The S&P500 inched up 0.17% last week on typically weak volume. Volatility went the other way; the VIX rose over 8%. Amazingly, the US equity markets suffered their worst losses of the year on Monday, after getting spooked by the election results in Italy, but then spent the rest of the week brushing off that concern and any others that have been building up for months.

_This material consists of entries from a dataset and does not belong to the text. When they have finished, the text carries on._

With HSE06, we obtain for TaRh (P4/mmm) (remark: doubtful: it includes the strain energy of another functional's geometry) a formation energy per atom of -0.62 eV atom⁻¹.
Calculations on tetragonal scheelite BiVO4 (No. 88) (-2% uniaxial deformation along [001]) with HSE06 yield a calculated band gap E_g of 3.35 eV.
Calculations on Ta2W3Co4 (No. 164) with HSE06 yield a formation energy per atom of -0.07 eV atom⁻¹.
With r2SCAN, we obtain for Sc4CoPt3 (No. 25) (remark: doubtful) a largest local magnetic moment (spin contribution) of 0.998 μB.
With MS-PBEl, we obtain for YScAu2Sn2 (No. 156) a cell volume per atom of 22.3 Å3/atom.
Calculations on ZnTi2Te4 (No. 12) with HSE06 yield a calculated band gap E_g of 0.00 eV.
Calculations on N (R-3c) (at 2 GPa) with HSE06+D3 yield a calculated band gap E_g of 8.96 eV. Experiment gives N2 (Pa-3) an optical gap of 8.5 eV (film, 6 K, VUV absorption).
With r2SCAN, we obtain for SrCa4MgSe6 (No. 12) an energy at which optical absorption first reaches 10 per micrometre of 3.621 eV, a R(589 nm) of 17.76 %, a n at 589 nm of 2.457, a k (589 nm) of 0.000, a n at 193 nm of 2.247 and a k (193 nm) of 1.777.
Calculations on NaAlTe2 (No. 122) with PBEsol yield a formation energy per atom of -0.62 eV atom⁻¹.
Calculations on BaZn2O3 (Immm) with TASK yield a hole eff. mass (directional harmonic avg.) of 0.974 m_0.
With HSEsol, we obtain for SiGeO4 (I-4) (+5.4% shear strain between [100] and [001]) an electron band mass of 0.53 m_0.
Calculations on rutile CrO2 (No. 136) with HSE06 (remark: not the ground state) yield a net spin moment of 0.00 Bohr magnetons per atom. In the lab, it shows a saturation moment per atom of 0.667 μB (0 K).
Calculations on ZrTe (P-6m2) (+1.2% uniaxial strain along [11-20]) with PET-OMAD-S (machine-learned potential) yield a cell volume per atom of 23.5 Å3/atom. Experimentally, unstrained ZrTe (P-6m2) has a volume of 23.68 Å³/atom (diffraction).
Calculations on Fe5Ir (No. 38) with HSEsol yield a calculated band gap E_g of 0.00 eV.
With PET-OMat-S (machine-learned potential), we obtain for ZrRu6Si5 (Cmmm) a cell volume per atom of 13.4 Å3/atom.
Calculations on Zn6SSe4Te (No. 156) with LDA yield an electron band mass of 0.10 m_0.
Calculations on 1T-ZrTe2 (No. 164) (-1.6% uniaxial deformation along [1-100]) with LDA yield a calculated band gap E_g of 0.00 eV.
Calculations on Li2O (No. 225) with LDA yield a calculated band gap E_g of 4.98 eV. Experimentally, it has a band gap of 8.0 eV.
Calculations on PdPtS4 (Pca21) with r2SCAN yield a ρ of 6.955 g/cm^3, a mean distance to the closest neighbouring atom of 2.267 Å, an a of 5.921 Å, a lattice constant b of 11.64 Å, a lattice parameter c of 5.955 Å and a mean bond length between the S site and its 4 nearest neighbours of 2.463 Å.
Calculations on Al4AsSb3 (Pmm2) with HSE06 yield a configurational energy (I-42m ordering taken as zero) of 3.857 meV per atom.
Calculations on rock-salt ScP (No. 225) with GAM yield a cell volume per atom of 18.5 Å3/atom. In experiments on ScP (Fm-3m), the volume is 18.74 Å³/atom (diffraction).
With HSEsol, we obtain for Cr3Co (Pm-3n) (+0.8% uniaxial strain along [001]) a density of states within about 0.2 eV of the Fermi energy of 0.389 states/eV per atom, a near-E_F spin polarization of 42.66 % and a largest local magnetic moment (spin contribution) of 1.907 μB.
With r2SCAN, we obtain for Nb4MoSi3C8 (No. 156) a cell volume per atom of 12.6 Å3/atom.
With MACE-MPA-0 (machine-learned potential), we obtain for CoPdNi3 (No. 44) (+2.4% axial strain along [001] at fixed cross-section) an energy relative to the unstrained structure of 6.015 meV per atom and a uniaxial stress σ (positive in tension) of 6.420 GPa.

The US economy continues to struggle. One of the most important, but largely unknown, leading indicators of GDP growth fell substantially. The Chicago Fed National Activity index fell from a former 0.25 reading to a negative 0.32 reading. The Dallas Fed and the Kansas City Fed manufacturing surveys also disappointed. Durable goods orders missed; but durable goods ex-transportation beat expectations. Revised 4th quarter GDP also missed badly, coming in at only 0.1% instead of the hoped f or 0.5%. Initial jobless claims beat expectations, but un-adjusted claims still high. Personal spending met expectations, while personal income collapsed. That means that the personal savings rate sank as more and more Americans are scrambling to pay for essentials. While ISM manufacturing beat consensus estimates, construction spending fell the most in almost two years.

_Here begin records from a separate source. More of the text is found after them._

[DFT-r2SCAN] Sr₃HfTi₂O₉ in P4/mmm, uniaxial [001] strain of +2.4%, laterally clamped: hole effective mass mh* harmonically averaged over directions = 1.675 m_e, strain energy per atom = 7.199 meV per atom, uniaxial stress (tension positive) = 7.666 GPa
[LAK] SnAl₂HfO₆ in P4/mmm: hole effective mass mh* harmonically averaged over directions = 0.414 m_e
[DFT-PBEsol] PbMgSeTe in R3m: hole effective mass mh* harmonically averaged over directions = 0.279 m_e
[DFT-PBEsol] Cd₂Bi₂S₄IBr in Cm, (001) plane strained biaxially by +3.6%: hole effective mass mh* harmonically averaged over directions = 1.134 m_e, strain energy per atom = 12.34 meV per atom, average in-plane stress (tensile positive) = 2.119 GPa
[PBE+U] Pb₃ZrTi₂O₉ in Cmmm (remark: doubtful): hole effective mass mh* harmonically averaged over directions = 0.468 m_e
[PBE+D3(BJ)] In6Se5S, sheet, -1% uniaxial strain along a shortest lattice vector (remark: doubtful): hole effective mass mh* harmonically averaged over directions = 3.973 m_e
[DFT-PBE] Al₃P₂As in Imm2: hole effective mass mh* harmonically averaged over directions = 0.320 m_e
[DFT-r2SCAN] CdSc₂Te₄ in I4̄: hole effective mass mh* harmonically averaged over directions = 2.266 m_e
formula & space group & functional & calculated band-gap energy [eV] & lab value \\
\hline
LiHg$_{3}$ & P6$_{3}$/mmc & DFT-r2SCAN & 0.00 & band gap = 0 eV (DO_19, a metal, no gap) \\
Li$_{2}$BaGe & Pmmn & DFT-r2SCAN & 0.00 & - \\
Ba$_{3}$BeZr$_{6}$Cl$_{18}$ & R-3c & DFT-HSE06 & 1.69 & - \\
Na$_{3}$As & P6$_{3}$/mmc & DFT-HSE06 & 0.78 & - \\
BS & P-3m1 & DFT-HSE06 & 3.68 & BS (rhombohedral layered r-BS, R-3m): band gap = 3.1 eV (powder, 300 K, UV-visible absorption spectroscopy) \\
In$_{3}$GaBr$_{4}$ & Pm & DFT-HSE06 & 1.09 & - \\
Hg$_{3}$Te$_{2}$Cl$_{2}$ & I2$_{1}$3 & DFT-PBE & 1.94 & band gap = 2.6 eV \\
Zn$_{2}$BeO$_{3}$ & Cc & DFT-PBE & 1.98 & - \\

Technically, the S&P500 is weakening on the daily charts. While it is still severely overbought on both the daily and weekly resolutions, it appears to be losing momentum on a day-to-day basis. Breadth is also weakening. The percent of stocks above the 50 day and 150 day moving averages has started to turn down notably.
Back in early 2007, when many insightful financial experts were warning that the credit bubble, and the possibility of its bursting, could lead to deep financial market problems, several leading executives rejected the warnings by asserting that they had the wisdom to see and the agility to react to any troubles….if they were ever to hit.

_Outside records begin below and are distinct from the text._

Calculated properties

Task: estimate the HSE06@PBE result for a (11-20) slab of Cd2SSe (space group R3m, #160) (4.2 Å film).
Answer: electron affinity 3.6 eV

Q: What does DFT (PBEsol) give for a (100) slab of tungsten molybdenum indium arsenide WMoIn2As2 (space group C2/m, #12) (4.7 Å film)?
A: The work function is 4.2 eV.

Q: What does PBE+D3(BJ) give for a sheet of Sc2F3Br3 (space group R3) (3 layers) (remark: doubtful)?
A: The ionization potential is 4.8 eV.

Q: What does DFT (PBE) give for a two-dimensional crystal of B2CSe (space group R3m, #160) (2 layers) (remark: doubtful)?
A: The ionization potential is 3.8 eV.

Q: What does vdW-DF-C09 give for N incorporated on the O sublattice (NO) (site 1 of 6) in hafnium zirconium oxide HfZr3O8 (space group Amm2, #38) (12.5% N)?
A: The net spin moment of the cell is 1 μB and the largest spin moment on one atom is 0.613 μB.

Q: What does PBE+D3 give for the indium gallium selenide InGaSe2 (space group R3m, #160) (remark: doubtful: it includes the strain energy of another functional's geometry)?
A: The formation energy is -0.5 eV per atom.

Q: What does DFT (PBE) give for a two-dimensional crystal of HfSSe (space group P3m1, #156) (3 layers) (remark: doubtful)?
A: The ionization potential is 5.8 eV.

Task: estimate the PBE+D3 result for a neutral Hg-on-Cd antisite (HgCd) (site 2 of 4) in Cd4HgSe2Te3 (space group Imm2, #44) (30-atom cell, from the pure elements) (remark: doubtful: it includes the strain energy of another functional's geometry).
Answer: formation energy 0.8 eV

Task: estimate the DFT-LDA result for Al3AsSb2 (space group Imm2) (remark: doubtful).
Answer: static dielectric constant 13

Q: What does Stillinger-Weber (force field) give for Hg4SeS3 (space group P-43m, #215)?
A: The bulk modulus is 64 GPa.

Q: What does revPBE give for the (10-10) surface of Al6SbAs5 (space group P31m) (18.3 Å film) (remark: doubtful: it includes the strain energy of another functional's geometry)?
A: The surface energy is 0.5 J/m².

Q: What does DFT (PBEsol) give for the (001) surface of rock-salt SnSe (space group Fm-3m) (6.0 Å film)?
A: The electron affinity is 3.6 eV.
In the lab, SnSe (orthorhombic (GeS-type, Pnma)) shows an electron affinity of 4.03 eV ((100) face, photoemission plus optical absorption).

Q: What does hybrid DFT (HSE06) give for a sheet of Pt3TeS2Se3?
A: The calculated band gap is 2.0 eV.

Task: estimate the DFT (PBEsol) result for the calcium aluminum lead silicide CaAl2PbSi (space group P3m1, #156).
Answer: density of states within about 0.2 eV of the Fermi level 0.258 states/eV per atom

Task: estimate the DFT-LDA result for a sheet of 1T-PtSe2 (space group P-3m1) (2 layers).
Answer: electron affinity 4.9 eV

Q: What does PBE+D3 give for a two-dimensional crystal of BiSbSeTe2 (space group R3m, #160) (2 layers) (remark: doubtful)?
A: The ionization potential is 4.9 eV.

Task: estimate the DFT (PBEsol) result for the (110) surface of L10 FeNi (space group P4/mmm) (7.0 Å film).
Answer: density of states within about 0.2 eV of the Fermi level 1.064 states/eV per atom, spin polarisation near the Fermi level -66.59 % and largest spin moment on one atom 2.914 μB

Task: estimate the DFT (PBEsol) result for the (110) surface of TaNbC2 (space group P4/mmm) (4.4 Å film) (remark: doubtful: it includes the strain energy of another functional's geometry).
Answer: surface energy 1.8 J/m²

Q: What does MACE-MPA-0 (machine-learned potential) give for MgCdZn2O4 (space group Amm2)?
A: The formation energy is -1.7 eV per atom.

Task: estimate the PBE+rVV10L result for the (111) surface of bcc Fe (space group Im-3m) (5.6 Å film).
Answer: net magnetic moment 2.5 μB per atom

Q: What does DFT (PBE) give for a (001) slab of barium copper oxide Ba2CuO3 (space group Immm, #71) (19.4 Å film)?
A: The surface energy is 0.5 J/m².

Task: estimate the DFT (PBE) result for a (100) slab of hafnium nickel silicide HfNi2Si2 (space group I4/mmm, #139) (7.4 Å film).
Answer: work function 4.4 eV

Task: estimate the DFT (r2SCAN) result for WMo3Te6S2 (space group Pm, #6).
Answer: hole mass (harmonic mean over directions) 1.611 m_e

Q: What does DFT-LDA give for Fe incorporated on the Nb sublattice (FeNb) in barium zirconium niobium oxide Ba2ZrNbO6 (space group Fm-3m, #225) (1 in 4) (remark: doubtful)?
A: The density of states within about 0.4 eV of the Fermi level is 0.195 states/eV per atom.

The current CEO of Citigroup famously asserted that it the music is still playing, then we have no choice but to keep dancing. Surely, the experts at Citigroup were smart enough to know when the party was about to end, if it ever were to end at all, and then they could surely be quick enough to sneak out the back door before the music stopped and chaos ensued.
Of course, Citigroup failed. It failed to see the Global Financial Crisis arrive in early August 2007, and it failed to react properly by not being able to ‘leave the party’ before getting ensnared in the ensuing financial collapse. For all intents and purposes, Citigroup failed as a financial institution, and the only reason its doors did not close was because the US taxpayer (directly through programs like TARP and indirectly through money printing programs courtesy of the Fed) kept in alive.
So why was the CEO’s assurance so blatantly false, especially in retrospect?
One reason is that it’s almost impossible to know for sure when a crisis will hit precisely. Almost all of the experts on Wall Street got it wrong. Citigroup was by no means alone.
But the more important reason is this—if everyone is buying and holding overpriced securities (the core component of the ‘dancing’ analogy), and even if everyone holding these securities knows that the music is about to stop, then WHO will everyone SELL to when the music stops.
By definition, when the music stops, all the marginal buyers will presumably also be aware that the party is over. WHY would they buy securities at artificially inflated bubble prices?
The obvious answer is that they wouldn’t.
Would new buyers step in and buy at any price? Of course, but that price is often 20%, 30% or even 40% LOWER than the price prevailing at the bubble peak.
And the higher the bubble prices keep climbing, then typically (as demonstrated countless times in history) the greater the subsequent discount must be to entice new buyers.
So if you continue to cheer on the rally, great. Enjoy the ride. But try not to forget that you will almost certainly not be able to sneak off the dance floor when the music stops.